Driven by a combination of budget cuts and declining enrollment, the loss of so many schools is having a profound impact on communities in the US territory, forcing many children to travel to new campuses and creating a blight in places already hard-hit by recession.

The government says the situation could get much worse. It warned recently that by early next year it may run out of money to pay its bills, and over the next five years it may have to close nearly 600 of the 1,387 remaining schools across the island to save $249 million a year.

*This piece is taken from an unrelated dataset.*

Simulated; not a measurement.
{"formula": "TeO2", "space_group": "Pbca", "property": "orbital make-up of the electronic states", "method": {"name": "r²SCAN+rVV10, with Löwdin's projections of the states", "program": "our DFT code", "known_error": "In our tests on 61 crystals, our DFT code and VASP agreed within 0.05 eV on a centre and 1 point on a share nine times in ten, but another choice of orbitals often changes a share by 10 to 60% of itself, and typically moves a centre by 0.1 eV, or by 0.3 for an early metal's d and 0.7 for a metal's p."}, "notes": ["Our DFT code projects the states on free atoms' orbitals, made orthogonal by Löwdin's method, and our own script averages over energy, so counts and shares are approximate.", "A shell's centre is the mean energy of the middle 80% of its filled states, over all its element's atoms, and its marks are the means around their 10% and 90% points. Its count includes its share of the bonds, so a formally empty shell has one too.", "What a shell has below the lowest energy that is counted, as in the 2s bands of N, O and F, is left out, so its count can be short.", "Energies are from the valence-band top, and states are counted down to −12 eV, or −17 for Te 5s. A shell may have gaps between its marks, so its centre is a mean and needn't be a level. Weight in a distant band can pull a mark far out, and the centre too.", "The shares of the highest filled and the lowest empty state are means over any states that are degenerate with them. Those within 0.3 eV can differ, since a flatter band nearby can outweigh that state.", "The rest of the states lies in shells that aren't named, such as most elements' outer s, or in no orbital, as between the atoms.", "These states are calculated without spin–orbit coupling, which would split Te 5p.", "The remaining notes are on the crystal's structure and ground state.", "A crystal with this formula and space group has been made, but this one began from another, predicted structure, and needn't have the same arrangement of atoms.", "The gap in r²SCAN+rVV10 is typically 20 to 30% too narrow, by our tests."], "structure": {"cell": {"a": 5.21, "b": 13.784, "c": 5.105}, "sites": [["Te", "8c", 0.1869, 0.1276, 0.0755], ["O", "8c", 0.0171, 0.2076, 0.3325], ["O", "8c", 0.1375, 0.5476, 0.3272]], "relaxed_in": "r²SCAN+rVV10", "starting_structure": "a calculated one from the Alexandria database"}, "values": {"filled_shells": {"Te 5s": {"electrons_per_atom": 1.5, "centre_eV": -8.86, "lower_mark_eV": -11.9, "upper_mark_eV": -1.4}, "Te 5p": {"electrons_per_atom": 1.9, "centre_eV": -4.69, "lower_mark_eV": -6.9, "upper_mark_eV": -1.5}, "O 2p": {"electrons_per_atom": 4.9, "centre_eV": -3.25, "lower_mark_eV": -6.9, "upper_mark_eV": -1.2}}, "shares_within_0.3_eV_of_the_valence_band_top_percent": {"O 2p": 68, "Te 5p": 15, "Te 5s": 15, "the rest": 3}, "shares_within_0.3_eV_of_the_conduction_band_bottom_percent": {"Te 5p": 67, "O 2p": 13, "Te 5s": 1, "the rest": 19}, "shares_of_the_highest_filled_state_percent": {"O 2p": 68, "Te 5s": 16, "Te 5p": 14, "the rest": 2}, "shares_of_the_lowest_empty_state_percent": {"Te 5p": 67, "O 2p": 14, "the rest": 18}}, "ground_state": {"method": "r²SCAN+rVV10", "program": "our DFT code", "energy_above_hull_meV_per_atom": 9, "magnetic_order": "none"}, "notes_on_the_results": {"notes": ["The remaining notes are on the crystal's structure and ground state.", "The crystal lies 9 meV per atom above another structure of this formula, a measured one (COD 1530871) in space group P4_32_12, whose strongest bonds, judged by their lengths, form a three-dimensional network."]}, "run_times": {"this_property": ["Our DFT code, r²SCAN+rVV10 single point with density of states (24 atoms, 75 k-points, 484-point k-mesh for the density of states): 34 s on 16 vCPUs (AMD EPYC)."]}}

At one time there were 1,460 public schools in Puerto Rico.

The trend ‘‘speaks volumes about how we’re losing population, about how we’re not being efficient in building the island’s future, about how we’re losing opportunities to create citizens,’’ said San Juan Mayor Carmen Yulin Cruz. ‘‘I’m extremely concerned this will increase the hopelessness and mistrust that the island has in itself, and lead people to think that the only option to succeed and support their families is to leave the island.’’

Puerto Rico has seen school enrollment drop 42 percent in the past three decades, and an additional 22 percent drop is expected over the next five years, according to a report by the Boston Consulting Group, which signed a multimillion-dollar deal with the government to help restructure the island’s education system.

Much of the drop is the result of parents moving to the mainland in search of opportunities, including many teachers from the island being recruited for their bilingual skills.

Among the tens of thousands of people who left last year was 27-year-old Devis Gonzalez, who moved his family to Orlando after finding a job as a truck driver.

‘‘The reason was plain and simple: work,’’ he said. ‘‘Like everyone else, we were looking for a better quality of life.’’

His young son attended a school in a rural area of Puerto Rico’s central mountain range that teachers say is among dozens expected to close permanently this summer, raising concerns that some children might have to travel a half-hour by bus to the nearest school.

Many, including Senator Mari Tere Gonzalez, president of the Senate’s education commission, criticize the government’s handling of the closures.

She said officials did not take transportation logistics and special-education needs into account. The Boston Consulting Group noted that 30 percent of Puerto Rico students receive specialized education, twice the average on the US mainland.